Waukesha Water Utility Taking Great Lakes Project to National Politicians
Waukesha will seek $50 million in grants for Lake Michigan water project.
Could Waukesha get federal funding to help build its pipeline to Oak Creek to purchase Lake Michigan water?
Waukesha Water Utility General Manager Dan Duchniak will soon travel to Washington, D.C., to meet with top Wisconsin political figures as the city will seek $50 million in grants, according to the Milwaukee Journal Sentinel.
Waukesha Water Utility staff have frequently said they will seek grants as they work on a massive project addressing Waukesha’s water quality.

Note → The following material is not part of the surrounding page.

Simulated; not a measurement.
{"formula": "MnV2Te6", "space_group": "C2/m", "property": "altermagnetism and spin splitting", "method": {"name": "r²SCAN+rVV10", "program": "dft", "known_error": "Its classing of a given order agreed with a second analysis for all 137 antiferromagnets in our tests, so it is as sure as the calculated order and structure."}, "notes": ["These values belong to the calculated collinear order, which may well not be the real one, and another order would have others.", "In the calculated order, spins are parallel out to 4.07 Å, and opposed in all of the Mn–V pairs at 6.25 Å and in none of the V–V pairs at 6.27 Å. The real crystal's pattern can be another.", "The values leave out spin–orbit coupling.", "The remaining notes are on the crystal's structure and ground state.", "r²SCAN+rVV10 can give a metal moments that are too large, or that the real one lacks, and can choose the wrong order."], "caution": "The crystal's structure or ground state is in some doubt; see the notes after the results.", "structure": {"cell": {"a": 14.327, "b": 3.721, "c": 9.123, "beta": 104.57}, "sites": [["Mn", "2a", 0, 0, 0], ["V", "4i", 0.3194, 0, 0.6425], ["Te", "4i", 0.0363, 0, 0.3053], ["Te", "4i", 0.317, 0, 0.3495], ["Te", "4i", 0.3614, 0, 0.9569]], "relaxed_in": "r²SCAN+rVV10", "starting_structure": "a calculated one from the Open Quantum Materials Database"}, "values": {"is_altermagnet": false, "largest_spin_moment_within_a_sphere_μB": 3.49}, "ground_state": {"method": "r²SCAN+rVV10", "program": "dft", "energy_above_hull_meV_per_atom": 53, "magnetic_order": "antiferromagnetic", "kind_of_order_is_decided_in_this_method": false}, "notes_on_the_results": {"notes": ["It isn't an altermagnet, since a translation takes one spin's atoms to the other's, which makes the two spins' bands the same at every k-point. None of the orders that were searched is one.", "The remaining notes are on the crystal's structure and ground state.", "The crystal's relaxation moved far from the starting structure.", "The magnetic order is undecided, since the lowest states are too close to rank with confidence."]}}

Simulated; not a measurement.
{"step": "hfac* + CH3CH2OH* → Hhfac* + CH3CH2O*", "abbreviations": {"Hhfac": "hexafluoroacetylacetone (enol), C5H2O2F6", "hfac": "hexafluoroacetylacetonate, C5HO2F6"}, "face": "Rh(111)", "about": "Part of a network of reactions for the thermal atomic layer deposition of Rh on itself. The slab was cut from the crystal at rev-vdW-DF2's lattice (a = 3.811 Å), and is 6.6 Å thick, with its lowest 50% of atoms held. In rev-vdW-DF2's tests of this slab with Cl, CO and an adatom, a finer k-mesh than the energies' moved an energy of adsorption by up to 0.01 eV (0.6%), a wider cell (where the site was the same) by 0.04 eV (2.1%), and more held layers by 0.06 eV (3.0%), where the percentages are of those energies' mean size. The clean slab has no moment in rev-vdW-DF2, but r²SCAN+rVV10 has a magnetic state that is 3 meV an atom lower, which isn't used.", "method": "Plane-wave PAW DFT in our DFT code. rev-vdW-DF2 made the structures and vibrations, from starts that learned potentials proposed, and r²SCAN+rVV10, optB88-vdW and RPBE are single points on those structures. optB88-vdW is close kin to rev-vdW-DF2, so their agreement shows little, and RPBE has no dispersion, so it binds large fragments too weakly. A star marks what is adsorbed. Each fragment is alone in its cell on a clean face, where a film that grows is crowded and rough. Energies are electronic, with no zero-point energy unless they say so. The slab is Rh100, with its lowest 50 atoms held, in a cell of 1.57 nm² by 25 Å, with a dipole correction. Its k-mesh is 2×2 shifted for structures and 3×3 for energies, which are extrapolated from a Gaussian smearing of 0.2 eV. Each energy had a search for lower electronic states. rev-vdW-DF2's also tested for a magnet, and the other methods have spin only where it found one. Reactants and products are each at their lowest found, and apart, from runs that aren't among those timed here. Atoms count as bonded within 1.22 times the sum of their covalent radii plus 0.1 Å, and hollows of different stacking aren't told apart.", "search": "The learned potential PET-MAD began 18 scans and 40 guesses with the bonds half made, and refined the lowest, which it also tried at 24 other places. Another learned potential climbed from 32 copies of the lowest tops. DFT tried 3 of the lowest paths, and a lower one may exist. Moves between sites and conformers are taken to be faster than the step. One calculator jumped between all these structures, which is the likely cause of any warning on its trajectory's energy.", "known_errors": ["Against 15 barriers of small molecules on Ru, Rh, Ir and NiAl, derived from measurements (three are those of functionals that match molecular beams, one of them RPBE), the mean absolute error was 0.41 eV (46% of the mean size) in rev-vdW-DF2, 0.50 (55%) in r²SCAN+rVV10, 0.35 (39%) in optB88-vdW and 0.16 (18%) in RPBE. On average rev-vdW-DF2 put the 7 from the gas 0.56 eV (77%) too low, the 5 splittings on the surface 0.29 eV (31%) too low and the 3 recombinations 0.28 eV (22%) too high. In rev-vdW-DF2, 29 differences between them of over 0.2 eV (0.87 on average) were 58% off, and 86% had the right sign. So rev-vdW-DF2 missed our pass mark (0.2 eV and 25%, with differences under 50% off and 85% right in sign). RPBE met it. Trends between faces are barely tested. No measured case had a halogen, a precursor or a large ligand, or was on Mo or a silicide.", "A random 162 steps were searched again on PET-MAD alone, about three times as hard and from another seed. In rev-vdW-DF2 its top was over 0.1 eV lower (about 14% of a typical barrier) in 24, and that much higher in 11. Only 10 of the lower ones were converged saddles that lead to the products, and those were at most 0.5 eV lower.", "As a test of the program alone, VASP made r²SCAN+rVV10 single points on the same structures for 83 steps of smaller fragments without spin. Its barriers differed from our DFT code's by a mean 0.003 eV (0.5% of their mean size), and by at most 0.01."], "outcome": "The top is a saddle that was converged on DFT's forces, with a negative curvature along its mode. DFT relaxations from its two sides gave the structures before and after it.", "top_above_the_reactants_eV": {"rev-vdW-DF2": 0.08, "r²SCAN+rVV10": 0.09, "optB88-vdW": 0.09, "RPBE": 0.28, "range": "0.20 eV, 148% of their mean size (0.01 eV without RPBE)"}, "reaction_energy_eV": {"rev-vdW-DF2": -0.17, "r²SCAN+rVV10": -0.2, "optB88-vdW": -0.14, "RPBE": -0.01, "range": "0.19 eV, 146% of their mean size (0.06 eV without RPBE)", "signs": "too near zero to tell"}, "rates": {"about": "By transition-state theory, at kT/h over the highest in free energy of the top and the two sides, with no tunnelling, diffusion or count of equivalent paths. Where two fragments meet, a constant is per site, and is to be multiplied by both coverages. The adsorbate's atoms vibrate harmonically on a rigid slab, with imaginary modes and those under 50 cm⁻¹ raised to that, which understates the entropy of what is loosely bound.", "°C": [200, 300, 400], "forward": {"rev-vdW-DF2_zero_point_change_to_the_top_eV": -0.05, "rev-vdW-DF2_prefactor_over_the_top_at_300_°C_per_s": "2.3e+11", "log10_rate_constant_per_s": {"rev-vdW-DF2": [11.0, 11.1, 11.1], "r²SCAN+rVV10": [11.0, 11.0, 11.0], "optB88-vdW": [10.9, 11.0, 11.0], "RPBE": [8.9, 9.3, 9.6], "range": [2.1, 1.8, 1.5], "range_without_RPBE": [0.1, 0.1, 0.1]}}, "backward": {"rev-vdW-DF2_zero_point_change_to_the_top_eV": -0.07, "rev-vdW-DF2_prefactor_over_the_top_at_300_°C_per_s": "1.3e+12", "log10_rate_constant_per_s": {"rev-vdW-DF2": [10.2, 10.5, 10.8], "r²SCAN+rVV10": [9.7, 10.2, 10.5], "optB88-vdW": [10.4, 10.7, 11.0], "RPBE": [9.7, 10.2, 10.5], "range": [0.7, 0.5, 0.5], "range_without_RPBE": [0.7, 0.5, 0.5]}}}, "in_rev-vdW-DF2": {"apart": {"hfac*": "O to 1 Rh; C to 1 Rh (×3); O to 2 Rh", "CH3CH2OH*": "O to 1 Rh", "CH3CH2O*": "O to 3 Rh", "Hhfac*": "O to 1 Rh; C to 1 Rh (×3)"}, "along_the_path": {"before": {"eV_against_the_top_on_the_structures_mesh": -0.5, "parting_O22–H23_Å": 1.0, "forming_O1–H23_Å": 1.68, "bonded": "O to 1 Rh (×3); C to 1 Rh (×3)"}, "top": {"eV_against_the_top_on_the_structures_mesh": 0.0, "parting_O22–H23_Å": 1.92, "forming_O1–H23_Å": 1.01, "bonded": "O to 1 Rh (×3); C to 1 Rh (×3)"}, "after": {"eV_against_the_top_on_the_structures_mesh": 0.0, "parting_O22–H23_Å": 2.23, "forming_O1–H23_Å": 1.01, "bonded": "O to 1 Rh (×3); C to 1 Rh (×3); H to 1 Rh"}}, "at_the_top": {"bonds_to_the_slab_Å": {"O1–Rh(s)": [2.3], "C2–Rh(s)": [2.12], "C3–Rh(s)": [2.17], "C5–Rh(s)": [2.14], "O6–Rh(s)": [2.06], "O22–Rh(s)": [2.0]}, "own_bonds_Å": {"O1–C2": 1.41, "C2–C3": 1.44, "C3–C5": 1.48, "C5–O6": 1.36, "C5–C7": 1.53, "C7–F8": 1.35, "C7–F9": 1.35, "C7–F10": 1.36, "C2–C11": 1.53, "C11–F12": 1.35, "C11–F13": 1.36, "C11–F14": 1.35, "C15–C19": 1.52, "C19–H21": 1.16, "C19–O22": 1.39}, "bader_charge_e": -1.06, "bader_charges_e": {"O1": -1.05, "C2": 0.44, "C3": -0.07, "C5": 0.55, "O6": -0.99, "C7": 1.73, "F8": -0.64, "F9": -0.64, "F10": -0.62, "C11": 1.75, "F12": -0.64, "F13": -0.63, "F14": -0.61, "C15": 0.03, "C19": 0.55, "O22": -0.97}, "work_function_eV": {"clean": 5.42, "with_it": 5.35}, "d_band_centre_of_the_bonded_atoms_when_clean_eV": -1.77, "largest_move_of_a_slab_atom_Å": 0.21, "wavenumbers_cm-1": "30i 53 55 59 61 69 73 80 98 136 160 177 191 200 207 217 239 256 289 294 300 322 376 414 439 461 483 509 542 548 558 598 646 684 707 755 791 811 823 883 888 928 985 995 1046 1051 1056 1073 1094 1098 1105 1168 1190 1226 1233 1241 1274 1325 1342 1397 1424 1438 2250 2772 2951 3022 3034 3055 3098", "structure_Å": "O1 0.00 0.00 2.23; C2 -0.34 -1.36 2.20; C3 -1.66 -1.93 2.16; H4 -1.75 -2.93 2.59; C5 -2.93 -1.17 2.05; O6 -2.79 0.17 1.93; C7 -3.95 -1.53 3.14; F8 -4.16 -2.87 3.23; F9 -5.15 -0.94 2.94; F10 -3.50 -1.11 4.36; C11 0.67 -2.10 3.07; F12 0.54 -3.44 3.00; F13 1.96 -1.79 2.75; F14 0.50 -1.75 4.37; C15 -2.36 2.69 4.05; H16 -2.49 1.60 4.13; H17 -3.26 3.18 4.45; H18 -1.49 2.99 4.65; C19 -2.15 3.10 2.60; H20 -2.12 4.21 2.50; H21 -3.09 2.77 2.01; O22 -1.00 2.52 2.07; H23 -0.78 0.63 2.32; Rh(s) 0.59 0.42 0.05; Rh(s) -0.73 -1.95 0.20; Rh(s) -3.48 -1.89 0.12; Rh(s) -2.19 0.45 -0.02; Rh(s) -0.77 2.77 0.09"}}, "notes": ["Whatever has over nine atoms other than H is in a wider cell than the rest. Each energy is taken against its own cell's clean slab."], "notes_on_the_results": {"doubts": ["The minimum just before the top, with the reactants side by side, lies 0.42 eV below them apart, so the barrier from there is that much higher."]}, "run_times": ["a search for a fragment's poses with the learned potential PET-MAD (114 atoms): 926 s on 16 vCPUs (AMD EPYC).", "a search for a step's saddles with the learned potential PET-MAD (123 atoms): 1,296 s on 16 vCPUs (AMD EPYC).", "rev-vdW-DF2 search for a saddle and its ends in our DFT code, with the learned potential PET-MAD choosing the steps, 2 runs (123 atoms): 1,662 to 2,194 s each on 16 vCPUs (AMD EPYC, Intel Xeon).", "rev-vdW-DF2 relaxation of a slab in our DFT code (100 atoms): 59 s on 16 vCPUs (AMD EPYC).", "rev-vdW-DF2 single point on a slab in our DFT code, with a search for lower electronic states, 2 runs (100 atoms): 37 to 712 s each on 16 vCPUs (AMD EPYC).", "r²SCAN+rVV10 single point on a slab in our DFT code, with a search for lower electronic states, 2 runs (100 to 123 atoms): 352 to 1,009 s each on 16 vCPUs (AMD EPYC, Intel Xeon).", "optB88-vdW single point on a slab in our DFT code, with a search for lower electronic states, 2 runs (100 to 123 atoms): 75 to 266 s each on 16 vCPUs (AMD EPYC, Intel Xeon).", "RPBE single point on a slab in our DFT code, with a search for lower electronic states, 2 runs (100 to 123 atoms): 57 to 234 s each on 16 vCPUs (AMD EPYC, Intel Xeon).", "searches for saddles and their ends with a learned potential, and not DFT (123 atoms): 20 s on one shared H100.", "a run of our DFT code that needed more memory (123 atoms): 934 s on 16 vCPUs (AMD EPYC).", "rev-vdW-DF2 single point on a slab in our DFT code, with a search for lower electronic states (123 atoms): 1,085 s on 32 vCPUs (Intel Xeon).", "rev-vdW-DF2 force constants of an adsorbate by finite differences in our DFT code, 4 runs (123 atoms): 1,028 to 1,863 s each on 16 vCPUs (AMD EPYC, Intel Xeon)."]}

Waukesha is planning a $183 million pipeline to Oak Creek to address problems with its declining water quality and water supply.
The Waukesha Water Utility spent a year-and-a-half in negotiations with Oak Creek and Racine over getting Lake Michigan water. Waukesha still faces a long climb to get Lake Michigan water, including gaining approval from all Great Lakes states. The application remains pending with the Wisconsin Department of Natural Resources after nearly three years.
Waukesha is outside of the Great Lakes Basin but is in a community within a county that straddles the Great Lakes Basin, which requires Waukesha to return Lake Michigan water to the Great Lakes. It also requires approval by all Great Lakes states under the terms of the Great Lakes Compact.
Waukesha is forced to either treat or replace its water supply by 2018 because radium levels have put the city's water supply out of legal compliance. The city's wells also face problems with declining water quality due to arsenic and saltwater and with a limited groundwater supply.